I will quickly touch as well on the government's proposed scheme for reducing barriers to downsizing. It will help free up larger homes for more growing families. They might not be first-home buyers; they might be families getting into their second or third home, if they've moved. But for those aged over 65 and who would like to move into a smaller apartment they will be given flexibility, by the Turnbull government, to contribute up to $300,000 per person from the sale of their home as a non-concessional contribution into their superannuation. That's great news. That means a couple from Scarborough, in my electorate, are able to sell their family home worth a million dollars and purchase a flat or a smaller home and put the difference into their super account.

I just think this is really good policy. I would encourage every member and senator not to listen to those negative people opposite but to say it's okay for young Australians to keep more of their own money, to not pay as much tax if they haven't bought their first home, to put it into their super.

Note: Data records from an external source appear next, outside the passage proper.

Cu 4.188 0.676 17.764
Cu 1.992 7.356 17.765
F 6.26 9.63 18.501
Cu 1.157 3.385 19.616
Cu 3.37 4.622 19.649
Cu 7.8 4.651 19.62
Cu 3.357 2.119 19.672
Cu 7.79 2.17 19.675
Cu 5.583 3.387 19.653
Cu 1.147 5.899 19.67
Cu 5.573 5.858 19.674
Cu 5.485 8.286 19.735
Cu 5.486 10.976 19.734
Cu 1.126 0.925 19.76
Cu 5.555 0.893 19.759
Cu -1.087 7.097 19.763
Cu 3.341 7.13 19.764
Cu 1.107 8.362 19.839
Cu -1.02 9.628 19.75
Cu 3.283 9.63 19.769
Cu 1.106 10.891 19.837
Cu 2.574 3.397 21.739
Cu 0.36 4.624 21.733
Cu 2.568 0.918 21.805
Cu 7.015 0.907 21.773
Cu 0.355 2.161 21.772
Cu 4.783 2.162 21.779
Cu 7.004 3.403 21.753
Cu 4.786 4.625 21.758
Cu 2.569 5.863 21.778
Cu 7 5.862 21.771
Cu 0.354 7.107 21.807
Cu 4.8 7.115 21.77
Cu 2.585 8.374 21.814
Cu 6.999 8.373 21.774
Cu 0.335 9.629 21.805
Cu 4.793 9.629 21.774
Cu -1.862 10.885 21.777
Cu 2.585 10.886 21.813
Cu 4.019 0.9 23.833
Cu 8.45 0.9 23.833
Cu 1.804 2.148 23.833
Cu 6.234 2.148 23.833
Cu -0.412 3.396 23.833
Cu 4.019 3.396 23.833
Cu 1.804 4.645 23.833
Cu 6.234 4.645 23.833
Cu -0.412 5.893 23.833
Cu 4.019 5.893 23.833
Cu 1.804 7.141 23.833
Cu 6.234 7.141 23.833
Cu -0.412 8.39 23.833
Cu 4.019 8.39 23.833
Cu 1.804 9.638 23.833
Cu 6.234 9.638 23.833
Cu -0.412 10.886 23.833
Cu 4.019 10.886 23.833
Cu 1.037 0.9 25.898
Cu 5.467 0.9 25.898
Cu 3.252 2.148 25.898
Cu 7.683 2.148 25.898
Cu 1.037 3.396 25.898
Cu 5.467 3.396 25.898
Cu 3.252 4.645 25.898
Cu 7.683 4.645 25.898
Cu 1.037 5.893 25.898
Cu 5.467 5.893 25.898
Cu -1.179 7.141 25.898
Cu 3.252 7.141 25.898
Cu 1.037 8.39 25.898
Cu 5.467 8.39 25.898
Cu -1.179 9.638 25.898
Cu 3.252 9.638 25.898
Cu 1.037 10.886 25.898
Cu 5.467 10.886 25.898

The stack (Cu83F7W70), relaxed in r2SCAN under constraints:
160
Lattice="8.8612 0 0 -2.2153 11.2349 0 0 0 33" pbc="T T F"
W 2.215 0 6.5
W 6.646 0 6.5
W 0 1.605 6.5
W 4.431 1.605 6.5
W 2.215 3.21 6.5
W 6.646 3.21 6.5
W 0 4.815 6.5
W 4.431 4.815 6.5
W 2.215 6.42 6.5
W 6.646 6.42 6.5
W 0 8.025 6.5
W 4.431 8.025 6.5
W 2.215 9.63 6.5
W 6.646 9.63 6.5
W 0 0 8.741
W 4.431 0 8.741
W 2.215 1.605 8.741
W 6.646 1.605 8.741
W 0 3.21 8.741
W 4.431 3.21 8.741
W 2.215 4.815 8.741
W 6.646 4.815 8.741
W 0 6.42 8.741
W 4.431 6.42 8.741
W 2.215 8.025 8.741
W 6.646 8.025 8.741
W 0 9.63 8.741
W 4.431 9.63 8.741
W 2.216 0.005 10.976
W 6.647 0.01 10.976
W 0.001 1.607 10.98
W 4.431 1.61 10.992
W 2.222 3.211 11.005
W 6.638 3.213 11.005
W -0.002 4.813 10.994
W 4.431 4.808 11.007
W 2.216 6.411 10.992
W 6.645 6.411 10.99
W 0.004 8.02 10.974
W 4.428 8.03 10.962
W 2.217 9.631 10.972
W 6.645 9.628 10.968
W 4.434 0.007 13.217
W 2.229 1.595 13.223
W 6.636 1.6 13.23
W -0.001 3.225 13.224
W -0.001 6.416 13.242
W 4.433 6.417 13.221
W 2.205 8.028 13.204
W 6.659 8.028 13.196
W 0.005 9.629 13.19
W 4.431 9.63 13.188
W -2.212 11.229 13.192
W 4.433 3.213 13.32
W 2.192 4.801 13.262
W 6.663 4.8 13.27
W 4.416 5 15.34
W 0.01 1.509 15.383
W 2.194 6.515 15.434
W 6.669 6.514 15.446
W -0.003 8.025 15.44
W 4.444 8.098 15.374
W 2.219 9.632 15.406
W 6.657 9.608 15.411
W 0.039 11.174 15.402
W 4.409 11.19 15.402
W 2.119 3.087 15.469
W 6.758 3.095 15.491
W 0.007 4.761 15.507
W 4.436 1.546 15.555
F 5.771 5.28 16.884
F 3.192 5.458 16.979
F 5.613 2.713 17.112
F 3.338 2.802 17.056
F 1.254 4.151 17.087
F 7.729 4.065 17.165
Cu 4.426 9.629 17.548
Cu 2.135 8.228 17.579
Cu 6.661 8.232 17.603
Cu -0.019 9.609 17.552
Cu 2.185 10.978 17.614
Cu 6.633 10.989 17.571
Cu 2.125 0.974 17.748
Cu -0.047 6.83 17.651
Cu 6.679 0.925 17.813
Cu 4.392 7.176 17.824
Cu -0.042 2.224 17.903
F 4.46 4.407 18.702
Cu 7.43 7.034 19.725
Cu 0.74 8.275 19.658
Cu 2.969 9.524 19.651
Cu -1.453 9.553 19.673
Cu 0.762 10.79 19.691
Cu 5.206 10.786 19.739
Cu 5.195 0.742 19.803
Cu 0.771 0.817 19.8
Cu 7.497 4.54 19.804
Cu 0.77 5.812 19.799
Cu 5.272 5.88 19.835
Cu 2.945 7.072 19.807
Cu 5.22 8.326 19.756
Cu 2.996 2.015 19.863
Cu 7.455 2.031 19.907
Cu 5.322 3.151 19.896
Cu 0.799 3.297 19.902
Cu 2.879 4.557 19.877
Cu -0.68 5.809 21.849
Cu 5.987 7.06 21.84
Cu -0.663 8.301 21.81
Cu 3.764 8.3 21.833
Cu 1.547 9.529 21.781
Cu 5.991 9.539 21.819
Cu 3.77 10.746 21.834
Cu -0.661 10.766 21.817
Cu 3.763 0.769 21.86
Cu 8.207 0.764 21.884
Cu 1.55 2.03 21.891
Cu 5.975 2.008 21.89
Cu 3.762 3.291 21.877
Cu 8.182 3.299 21.896
Cu 5.984 4.546 21.857
Cu 1.544 4.561 21.883
Cu 3.766 5.81 21.861
Cu 1.536 7.062 21.852
Cu 2.316 0.787 23.91
Cu 6.747 0.787 23.91
Cu 0.101 2.036 23.91
Cu 4.532 2.036 23.91
Cu 2.316 3.284 23.91
Cu 6.747 3.284 23.91
Cu 0.101 4.532 23.91
Cu 4.532 4.532 23.91
Cu 2.316 5.781 23.91
Cu 6.747 5.781 23.91
Cu 0.101 7.029 23.91
Cu 4.532 7.029 23.91
Cu 2.316 8.277 23.91
Cu 6.747 8.277 23.91
Cu 0.101 9.526 23.91
Cu 4.532 9.526 23.91
Cu -2.114 10.774 23.91
Cu 2.316 10.774 23.91
Cu 0.868 0.787 25.975
Cu 5.299 0.787 25.975
Cu 3.083 2.036 25.975
Cu 7.514 2.036 25.975
Cu 0.868 3.284 25.975
Cu 5.299 3.284 25.975
Cu 3.083 4.532 25.975
Cu 7.514 4.532 25.975
Cu 0.868 5.781 25.975
Cu 5.299 5.781 25.975
Cu -1.347 7.029 25.975
Cu 3.083 7.029 25.975
Cu 0.868 8.277 25.975
Cu 5.299 8.277 25.975
Cu -1.347 9.526 25.975
Cu 3.083 9.526 25.975
Cu 0.868 10.774 25.975
Cu 5.299 10.774 25.975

It doesn't weaken superannuation in any way. I say to those opposite who get up and say that it does: it's clearly wrong. Read the bill. It also gives a great opportunity for older Australians who want to downsize to put extra non-concessional contributions straight into their superannuation, over and above current limits. That is good news for them, too, freeing up extra stock for growing families.

I support this bill wholeheartedly and I, once again, encourage all members of the coalition to support this bill, all members of the Labor Party to support this bill, and all Independents and crossbenchers to support this bill.